I´m in tears because I feel broken and I´m in tears because I need to protect myself. Because this year has been nothing but pain. I need shelter, I need rest – I´ve been so incredibly tired. I´ve lost so much weight. I want to envelop myself in a layer of puffy clouds, I want to close my eyes and breathe and think about nothing for a long, long time.
I´m in tears because things that seem small to “average people” throw me out of the playing field. Because even a gust of wind can knock me down, and have me slip into the downward spiral of my own negative emotions, incapacitating and overwhelming as they are.

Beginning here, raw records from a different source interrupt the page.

Formula & Symmetry & Functional & Net moment [μB/atom] \\
\hline
monoclinic Ba3SrIr2O9 & C2/c & r²SCAN & 0.00 \\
GeBiSb<sub>3</sub>Te<sub>7</sub> (P3m1), germanium-site gallium, 1/4 substitution | rVV10 | unit cell dimension a: 4.393 Å | lattice parameter c: 23.98 Å | average of the 6 shortest interatomic distances from the doping site: 3.084 Å | relative variation of the volume per atom: -0.345 %
Pd<sub>4</sub>GeSi<sub>3</sub> (Pm), biaxially strained by -3% in the ordered crystal's own (010) plane | PBE | unit cell dimension a: 5.508 Å | cell parameter along the b axis: 3.646 Å | lattice parameter c: 6.042 Å
Ge<sub>3</sub>As<sub>4</sub> (P31c), arsenic-site oxygen (site 2 of 4), 1/16 substitution | PBEsol | unit cell dimension a: 10.23 Å | lattice parameter c: 7.429 Å | average of the 3 shortest interatomic distances from the doping site: 1.982 Å | relative variation of the volume per atom: -0.997 %
La<sub>2</sub>Zn<sub>17</sub> (R-3m) | r2SCAN | unit cell dimension a: 9.023 Å | lattice parameter c: 13.16 Å; vs experiment: a = 9.132, c = 13.334 Å (diffraction)
AlSnN2Br (I-4m2) | PBEsol | unit cell dimension a: 3.696 Å | lattice parameter c: 11.34 Å | density: 5.440 g/cc | nearest-neighbor distance averaged over all atoms: 2.031 Å | shortest interatomic distance: 1.810 Å
In<sub>2</sub>AlN<sub>3</sub> (Cm), nitrogen-site silicon (site 2 of 6), doped with 16.7% silicon | r2SCAN | unit cell dimension a: 18.58 Å | cell parameter along the b axis: 3.336 Å | lattice parameter c: 5.892 Å | average of the 4 shortest interatomic distances from the doping site: 2.457 Å | relative variation of the volume per atom: 10.82 %
W<sub>2</sub>SSe<sub>3</sub> (P3m1), tungsten-site bismuth (next to 3 S and 3 Se), 1/8 substitution | r2SCAN+D3(BJ) | unit cell dimension a: 3.373 Å | lattice parameter c: 12.75 Å | average of the 6 shortest interatomic distances from the doping site: 2.693 Å | relative variation of the volume per atom: 5.463 %
TlGaSeTe (P-6m2), gallium-site cadmium, 1/8 substitution | PBE+D3(BJ) | unit cell dimension a: 4.162 Å | lattice parameter c: 16.18 Å | average of the 4 shortest interatomic distances from the doping site: 2.725 Å | relative variation of the volume per atom: 0.555 %
VMoC (Cm), +1% biaxial strain in the (11-20) plane | PBE | unit cell dimension a: 5.217 Å | cell parameter along the b axis: 2.965 Å | lattice parameter c: 4.622 Å
antifluorite magnesium germanide | PBEsol | unit cell dimension a: 6.360 Å; vs experiment: a = 6.38 Å (300 K)
CoNiSi<sub>4</sub> (R-3m), silicon-site tin (10-fold site), doped with 25% tin | LDA | unit cell dimension a: 3.858 Å | lattice parameter c: 19.82 Å | average of the 10 shortest interatomic distances from the doping site: 2.698 Å | relative variation of the volume per atom: 14.00 %
Ge<sub>2</sub>Si<sub>5</sub> (Imm2), germanium-site phosphorus (site 4 of 4), 1/8 substitution | r2SCAN | unit cell dimension a: 3.868 Å | cell parameter along the b axis: 3.870 Å | lattice parameter c: 38.36 Å | average of the 4 shortest interatomic distances from the doping site: 2.342 Å | relative variation of the volume per atom: -1.310 %
vanadium(III) oxychloride (Pmmn), chlorine-site selenium, 25% Se-doped, under +1.5% (001) epitaxial strain | rVV10 | unit cell dimension a: 3.429 Å | cell parameter along the b axis: 3.790 Å | lattice parameter c: 7.845 Å | average of the 2 shortest interatomic distances from the doping site: 2.363 Å | relative variation of the volume per atom: 1.932 %
Zr<sub>2</sub>GeSiO<sub>8</sub> (I-4), zirconium-site hafnium (site 1 of 2), 1/4 substitution | PBE | unit cell dimension a: 4.838 Å | lattice parameter c: 10.64 Å | average of the 8 shortest interatomic distances from the doping site: 2.214 Å | relative variation of the volume per atom: -0.488 %
Hf<sub>2</sub>Si<sub>2</sub>PI (P4mm) | PBEsol | unit cell dimension a: 3.558 Å | lattice parameter c: 8.885 Å | density: 8.430 g/cc | nearest-neighbor distance averaged over all atoms: 2.659 Å | mean nearest-neighbour (NN) distance of iodine for a coordination number of 13: 3.308 Å
Ta<sub>2</sub>Ga<sub>3</sub> (P4/m), gallium-site indium (next to 4 Ga and 8 Ta), 1/18 substitution | PBE | unit cell dimension a: 6.363 Å | lattice parameter c: 4.142 Å | average of the 12 shortest interatomic distances from the doping site: 2.938 Å | relative variation of the volume per atom: 1.202 %
chalcopyrite BeSiAs2 (I-42d) | r2SCAN | unit cell dimension a: 5.338 Å | lattice parameter c: 10.65 Å
CdZnTiSe4 (I-4), Sb substituting for Cd, under -3% of biaxial strain in the (001) plane, 1 in 5 | PBEsol | unit cell dimension a: 5.401 Å | lattice parameter c: 11.92 Å | average of the 4 shortest interatomic distances from the doping site: 2.724 Å | relative variation of the volume per atom: 0.972 %
B2 ScRu (Pm-3m) | PBE | unit cell dimension a: 3.211 Å | density: 7.324 g/cc | nearest-neighbor distance averaged over all atoms: 2.781 Å | shortest interatomic distance: 2.781 Å; vs experiment: a = 3.203 Å (CsCl type), density 7.4 g/cm³ (B2)
PtPdSi<sub>2</sub> (Pmc2<sub>1</sub>), silicon-site bismuth (next to 4 Pd, 2 Pt and 2 Si), 1/16 substitution | LDA | unit cell dimension a: 3.559 Å | cell parameter along the b axis: 5.997 Å | lattice parameter c: 5.588 Å | average of the 8 shortest interatomic distances from the doping site: 2.766 Å | relative variation of the volume per atom: 3.171 %
YScAl<sub>4</sub>N<sub>6</sub> (Cm), nitrogen-site sulfur (next to 3 Al and 1 Sc), 1/18 substitution | r2SCAN | unit cell dimension a: 5.759 Å | cell parameter along the b axis: 10.04 Å | lattice parameter c: 5.130 Å | average of the 4 shortest interatomic distances from the doping site: 2.322 Å | relative variation of the volume per atom: 3.198 %
NbMoAl<sub>10</sub> (R-3) | PBE | unit cell dimension a: 4.997 Å | lattice parameter c: 26.50 Å
CoCuAl<sub>3</sub> (P3m1) | PBEsol | unit cell dimension a: 4.034 Å | lattice parameter c: 4.907 Å
YIrAl (Imma), Zn substituting for Al, 12.5% Zn | PBEsol | unit cell dimension a: 5.284 Å | cell parameter along the b axis: 5.617 Å | lattice parameter c: 7.214 Å | average of the 6 shortest interatomic distances from the doping site: 2.656 Å | relative variation of the volume per atom: -0.290 %
Al7As4Sb3 (R3m), Se substituting for Sb (site 1 of 3), 1 in 9 | PBE | unit cell dimension a: 4.198 Å | lattice parameter c: 71.84 Å | average of the 4 shortest interatomic distances from the doping site: 2.588 Å | relative variation of the volume per atom: -0.747 %
RuO2 (P42/mnm), N substituting for O, 1 in 16 | r2SCAN | unit cell dimension a: 4.520 Å | lattice parameter c: 3.063 Å | average of the 3 shortest interatomic distances from the doping site: 1.887 Å | relative variation of the volume per atom: 0.365 %
GaAlP2 (Pmc21) | PBEsol | unit cell dimension a: 3.851 Å | cell parameter along the b axis: 6.659 Å | lattice parameter c: 6.332 Å | density: 3.245 g/cc | nearest-neighbor distance averaged over all atoms: 2.358 Å | shortest interatomic distance: 2.355 Å
Ga<sub>2</sub>Al<sub>3</sub>As<sub>4</sub>Sb (R3m) | PBEsol | unit cell dimension a: 4.074 Å | lattice parameter c: 49.91 Å | density: 4.457 g/cc | nearest-neighbor distance averaged over all atoms: 2.470 Å | shortest interatomic distance: 2.446 Å
cinnabar (mercury sulfide) | PBE+D3(BJ) | unit cell dimension a: 4.162 Å | lattice parameter c: 9.508 Å; vs experiment: a = 4.149, c = 9.495 Å (cinnabar, 298 K, X-ray diffraction)
fcc hafnium | PBE | unit cell dimension a: 4.487 Å
γ-CuBr (F-43m) | r2SCAN | unit cell dimension a: 5.656 Å | density: 5.265 g/cc | nearest-neighbor distance averaged over all atoms: 2.449 Å | shortest interatomic distance: 2.449 Å; vs experiment: a = 5.679 Å (γ, zincblende, 293 K), density 5.26 g/cm³ (γ, X-ray density)
orthorhombic tridymite (silica) (C222<sub>1</sub>) | PBE | unit cell dimension a: 5.045 Å | cell parameter along the b axis: 8.924 Å | lattice parameter c: 8.379 Å | density: 2.116 g/cc | nearest-neighbor distance averaged over all atoms: 1.620 Å | shortest interatomic distance: 1.616 Å; vs experiment: a = 5.034, b = 8.755, c = 8.212 Å (diffraction, on the paper's own axes), density 2.26 g/cm³ (α-tridymite)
Simulation summary

At the DFT-LDA level, Ga₃P₂As (100) (space group I4̄m2) (3.9 Å film) shows a conduction band minimum below the vacuum level of 3.81 eV.
At the GGA-PBE level, a neutral tin vacancy (V_Sn) in rhombohedral cadmium metastannate (40-atom cell) shows a calculated largest gap near E_F of 1.002 eV and a calculated energy gap between occupied and unoccupied states of 0.000 eV. When undoped CdSnO3 (ilmenite, R-3) is measured, the band gap is 3.07 eV.
At the revPBE level, a (0001) slab of NbC (niobium monocarbide) (space group P6₃/mmc) (4.4 Å film) (remark: doubtful: it includes the strain energy of another functional's geometry) shows a surface formation energy of 1.72 J m-2. Experiment gives NbC (Fm-3m) a mean surface energy of 2.35 J/m².
At the r2SCAN+SOC level, a neutral interstitial hydrogen atom (Hᵢ) in Cu₃Sn (space group P6₃/mmc) (24-atom cell, Cu-rich) (remark: doubtful: it includes the strain energy of another functional's geometry) shows a formation enthalpy of 0.91 eV.
According to GGA-PBE, a neutral Al vacancy (11-fold site) in delta-Al3Ni2 (space group P-3m1) (30-atom cell) has a density of electronic states g(E) within roughly 0.4 eV on either side of the Fermi level of 0.374 states/eV per atom.
According to r²SCAN, GeSb₂Se₄ (space group R3m) (remark: doubtful) has a conduction-band effective mass of 0.18 mₑ.
At the DFT-LDA level, rutile-type magnesium fluoride (001) (6.2 Å film) shows a calculated electronic band gap of 6.03 eV. Experimentally, bulk MgF2 (P42/mnm) has a band gap of 12.2 eV.
At the MACE-MPA-0 (machine-learned potential) level, a boron atom occupying a gallium lattice site (B_Ga) in zincblende gallium arsenide (space group F4̄3m) (1 in 16) shows a ΔE_sub of 1.69 eV.
At the GGA-PBE level, a neutral P vacancy in GaAlPSb (space group R3m) (28-atom cell) shows an average outward displacement of the defect's nearest neighbors of -0.542 Å and a largest host-atom relaxation distance of 2.312 Å.
At the SevenNet-l3i5 (machine-learned potential) level, Sr₃Ca₅ (space group I4/mmm) shows an atomic volume of 46.9 Å3/atom.
At the GGA-PBE level, Ta₃MoW₂N₆ (space group P3) (remark: doubtful: the average over energy may be far from the value at the Fermi level itself, and can even change the other way) shows a density of electronic states g(E) within roughly 0.4 eV on either side of the Fermi level of 0.436 states/eV per atom.
According to PBE+D3(BJ), HfSTe (space group P3m1) has a formation energy of -1.25 eV atom⁻¹.
According to PBE+U, CoFe₂O₄ (cobalt ferrite) (space group Fd3̄m) has a magnetization M of 1.86 μB/atom. In experiments on it, the saturation moment per atom is 0.529 μB (spinel, 0 K).
At the r²SCAN level, Pb4S3Se (space group Pmmm) shows an atomic volume of 27.4 Å3/atom.
At the PBE+D3(BJ) level, chalcopyrite magnesium silicon nitride (110) (4.9 Å film) (remark: doubtful: it includes the strain energy of another functional's geometry) shows a surface formation energy of 2.54 J m-2.
At the HSEsol level, the (10-10) surface of NiAs-type MgTe (space group P63/mmc) (14.7 Å film) shows a conduction band minimum below the vacuum level of 4.27 eV.
At the GGA-PBEsol level, BiSb (bismuth antimonide) (space group R3m) (remark: doubtful: the gap is so narrow that the bands may be crossed or inverted) shows a calculated smallest direct gap of 0.370 eV.
At the GGA-PBEsol level, Li₃AgAuF₅ (space group Imm2) shows an atomic volume of 10.3 Å3/atom.
According to GGA-PBEsol, B2 NiMn has a cell parameter a of 2.869 Å, a volumetric mass density of 7.986 g/cc, a ⟨d_NN⟩ of 2.485 Å and a shortest nearest-neighbor distance of 2.485 Å. Experiment gives it a = 2.98 Å (diffraction).
At the GGA-PBEsol level, a neutral sulfur vacancy (V_S) in SnGeSSe (space group R3m) (28-atom cell) shows a calculated energy gap between occupied and unoccupied states of 0.000 eV.
According to BLYP, VTiO₄ (space group Cmmm) has an atomic volume of 10.7 Å3/atom.
At the PBE+D3(BJ) level, GaAl₄Sb₅ (112̄0) (space group R3m) (4.3 Å film) shows a valence band maximum below the vacuum level of 5.08 eV.
According to PET-OMat-S (machine-learned potential), a neutral ruthenium vacancy (V_Ru) in RuAl₂ (space group I4/mmm) (27-atom cell, Ru-rich) has a formation enthalpy of 3.00 eV.
According to GGA-PBE, Mg₃NiF₈ (space group P2/m) has a largest atomic spin magnetic moment of 1.773 Bohr magnetons.
According to GGA-PBEsol, a (111) slab of Ru₂P (diruthenium phosphide) (space group Fm3̄m) (6.3 Å film) has a vacuum work function of 4.74 eV.
At the GGA-PBE level, HfZrN₂ (110) (space group P4/mmm) (6.9 Å film) shows a surface formation energy of 1.41 J m-2.
At the GFN1-xTB (tight binding) level, Si₄SnGe₃ (space group Pm) shows an excess enthalpy over a mechanical mixture of Pm SiGe and Pm SiSn of -45.77 meV atom⁻¹.
According to PET-MAD-S 1.6 (machine-learned potential), AlGa₃PBi₂Sb (space group Cm) has an aggregate shear-wave velocity V_S of 2.244 km s⁻¹ and an elastic Debye temperature θ_D of 244.3 K.
At the r²SCAN level, BaSrTiSnO₆ (space group I4̄) shows a bulk elastic modulus of 171 GPa.
According to HSE, a two-dimensional crystal of SnGeO₄ has a calculated electronic band gap of 4.59 eV.
According to BLYP, TiGeO₄ (010) (space group Cmmm) (9.8 Å film) has a calculated electronic band gap of 0.65 eV.
At the PBE+D3(BJ) level, a two-dimensional crystal of AgSiF₆ (space group P1̄) (2 layers) shows a vacuum work function of 8.72 eV.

I think few people truly understand what these emotions are capable of.
It´s easy to stand on the shore and yell at me when I´m drowning. It´s easy to compare yourself to me, and then tell me that I should react like you, because that´s what normal people do. But I don´t want to brutalize myself, the way you do. I don´t want to punish myself when I´m in pain, and tell my own emotions that they have no right to exist.
All of me has a reason to exist. I won´t say, that I´m unafraid, that I´m not scared of the shadows, of the fractures that run through my body and my soul. Because believe me, I´m terrified of myself, I am terrified of the raw power, that engulfs me every time the monster is called to life. But I won´t aggravate him further. I won´t add insult to injury.
I will respect the shadows. I will embrace my darker Self. I will listen to their wailing, to their pain, if I can muster the courage to do so, and resist the urge to run away, the urge to fight. If I can muster the courage to stop in my tracks, to turn around, and look it in the eye. To embrace it, to console it, and sleep in its lap for a thousand years.